Those are only safe guard. TDX supports only TDP MMU. Let me drop them.


> > +       }
> > +       if (flush)
> > +               kvm_flush_remote_tlbs(kvm);
> > +
> > +       write_unlock(&kvm->mmu_lock);
> > +}
> > +
> >  void kvm_arch_flush_shadow_memslot(struct kvm *kvm,
> >                                    struct kvm_memory_slot *slot)
> >  {
> > -       kvm_mmu_zap_all_fast(kvm);
> > +       if (kvm_gfn_shared_mask(kvm))
> 
> There seems to be an attempt to abstract away the existence of Secure-
> EPT in mmu.c, that is not fully successful. In this case the code
> checks kvm_gfn_shared_mask() to see if it needs to handle the zapping
> in a way specific needed by S-EPT. It ends up being a little confusing
> because the actual check is about whether there is a shared bit. It
> only works because only S-EPT is the only thing that has a
> kvm_gfn_shared_mask().
> 
> Doing something like (kvm->arch.vm_type == KVM_X86_TDX_VM) looks wrong,
> but is more honest about what we are getting up to here.

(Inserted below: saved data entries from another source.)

First-principles data

crystal	space group	case	functional	remark	result
a 3-atom Ir cluster on bare WC(0001), ending in W	-	lowest form found, unreacted with the surface	r2SCAN+rVV10	this method missed its lab check	energy gain per atom on clustering of isolated adatoms (positive if clustering is favorable) 0.22 eV; reaction energy for cluster(N) → cluster(N−1) + isolated adatom, all adsorbed 0.64 eV; E/atom above the bulk metal 0.02 eV; E_bind per atom, free-atom reference (positive = stable) 7.56 eV
amorphous InGaZnO4 with 6.9 OH per nm²	-	Cl atom (bonded to B; accepting 2 H bonds from O) of intact adsorbed BCl3, coverage 0.86 per nm²	r2SCAN ΔSCF on r2SCAN+rVV10 geometries	not checked against measurements; one small patch, and a learned potential made the glass; the surface is metastable, as it has a lower form; a bond of the surface opens	Cl 2p3/2 binding energy shift relative to Cl bonded to B in gas-phase BCl3 -2.77 eV; initial-state contribution to the chlorine 2p3/2 chemical shift from chlorine bonded to boron in BCl3 vapour -1.17 eV; final-state component ΔE_final of the Cl 2p3/2 shift from Cl bonded to B in BCl3 gas -1.60 eV
anatase (TiO2)	-	In diffusing interstitially, path: the lowest for long-range travel, charge +3	r2SCAN	not checked against measurements	migration energy barrier 0.90 eV; ΔVm (> 0 if the migration barrier rises under compression) -5.6 Å3; slope of migration energy vs. tensile biaxial strain in the (001) plane 98 meV/%; (∂Em/∂ε)_min over orientations, uniaxial stress along [100], tension positive -87 meV/%; max. dE_m/dε over orientations (uniaxial stress ∥ [100], tensile ε > 0) 167 meV/%
polar orthorhombic Pca2₁ ZrO2 with Al on an Zr site paired with a vacant O site at the 180° domain wall on (010)	-	with the tetragonal pattern reversed and the polar layers in register, which is locally Pbca, charge +1, defect at (0, 0, 0) and (-0.25, -0.25, 0.25) of the non-polar parent's cell, 3-fold O site, one defect per 54 Å² of wall	r2SCAN+rVV10	not checked against measurements; uncorrected for its images' field, which can attract the wall	Eb to the domain wall (positive if attractive) 0.038 eV; absolute domain-to-domain energy difference of the defect 0.001 eV
clean silicon (001) 2×1 surface with SB steps of the rebonded type	-	reaction AsH3(g) → AsH2* + H* (dissociative adsorption) at the two atoms of the upper terrace's last dimer (bare Si and bare Si), 4.73 nm² cell	HSE06-D3(BJ)//r2SCAN+rVV10	not checked against measurements; the steps were kept buckled, though a level form with spins is lower in some methods	adsorption energy prior to reaction, negative for binding -1.01 eV; ΔE_rxn from the separated reactants to the product -2.49 eV
isolated slab with 5 metal-atom layers built from bulk non-polar Pbcn ZrO2 in the (111) orientation	-	indexed on a 5.0 × 5.6 × 5.2 Å cell, with 2 × (O replaced by NH) on each face per 48 Å² cell	r2SCAN+rVV10	not checked against measurements; the Pbcn crystal isn't quite a minimum; it may have no barrier to the lower form; sensitive to the arrangement of H; only metastable	magnitude of the vacuum-level step across the film 0.01 eV; change in ionization potential relative to the bare film (from the bulk VBM, averaged over both surfaces) -0.32 eV
gaseous cyclo[C(CCH2)CHCHCHCH]	-	10 Pa in 100 Pa of N2	unimolecular rate theory on CCSD(T)//PBE0-D3(BJ)	the same calculation in ωB97M-V missed its lab check on main-group rates; faster routes may be missing	common logarithm of the upper bound to the total one-step unimolecular thermal decomposition rate in s⁻¹ at 100 °C -31.2; common logarithm of the upper bound to the total one-step unimolecular thermal decomposition rate in s⁻¹ at 200 °C -21.0; common logarithm of the upper bound to the total one-step unimolecular thermal decomposition rate in s⁻¹ at 300 °C -14.3; common logarithm of the upper bound to the total one-step unimolecular thermal decomposition rate in s⁻¹ at 400 °C -9.6; minimum possible temperature for the overall single-step unimolecular decomposition rate to reach 0.01 s⁻¹ 665 °C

I'm not sure
> though, what do you think?

Right, I attempted and failed in zapping case.  This is due to the restriction
that the Secure-EPT pages must be removed from the leaves.  the VMX case (also
NPT, even SNP) heavily depends on zapping root entry as optimization.

I can think of
- add TDX check. Looks wrong
- Use kvm_gfn_shared_mask(kvm). confusing
- Give other name for this check like zap_from_leafs (or better name?)
  The implementation is same to kvm_gfn_shared_mask() with comment.
  - Or we can add a boolean variable to struct kvm
  

> >  void kvm_mmu_invalidate_mmio_sptes(struct kvm *kvm, u64 gen)
> > diff --git a/arch/x86/kvm/mmu/tdp_mmu.c b/arch/x86/kvm/mmu/tdp_mmu.c
> > index d47f0daf1b03..e7514a807134 100644
> > --- a/arch/x86/kvm/mmu/tdp_mmu.c
> > +++ b/arch/x86/kvm/mmu/tdp_mmu.c
> > @@ -37,7 +37,7 @@ void kvm_mmu_uninit_tdp_mmu(struct kvm *kvm)
> >          * for zapping and thus puts the TDP MMU's reference to each
> > root, i.e.
> >          * ultimately frees all roots.
> >          */
> > -       kvm_tdp_mmu_invalidate_all_roots(kvm);
> > +       kvm_tdp_mmu_invalidate_all_roots(kvm, false);
> >         kvm_tdp_mmu_zap_invalidated_roots(kvm);
> >  
> >         WARN_ON(atomic64_read(&kvm->arch.tdp_mmu_pages));
> > @@ -771,7 +771,8 @@ bool kvm_tdp_mmu_zap_sp(struct kvm *kvm, struct
> > kvm_mmu_page *sp)
> >   * operation can cause a soft lockup.
> >   */
> >  static bool tdp_mmu_zap_leafs(struct kvm *kvm, struct kvm_mmu_page
> > *root,
> > -                             gfn_t start, gfn_t end, bool can_yield,
> > bool flush)
> > +                             gfn_t start, gfn_t end, bool can_yield,
> > bool flush,
> > +                             bool zap_private)
> >  {
> >         struct tdp_iter iter;
> >  
> > @@ -779,6 +780,10 @@ static bool tdp_mmu_zap_leafs(struct kvm *kvm,
> > struct kvm_mmu_page *root,
> >  
> >         lockdep_assert_held_write(&kvm->mmu_lock);
> >  
> > +       WARN_ON_ONCE(zap_private && !is_private_sp(root));
> 
> All the callers have zap_private as zap_private && is_private_sp(root).
> What badness is it trying to uncover?

I added this during debug. Let me drop it.
-- 
Isaku Yamahata <isaku.yamahata@...el.com>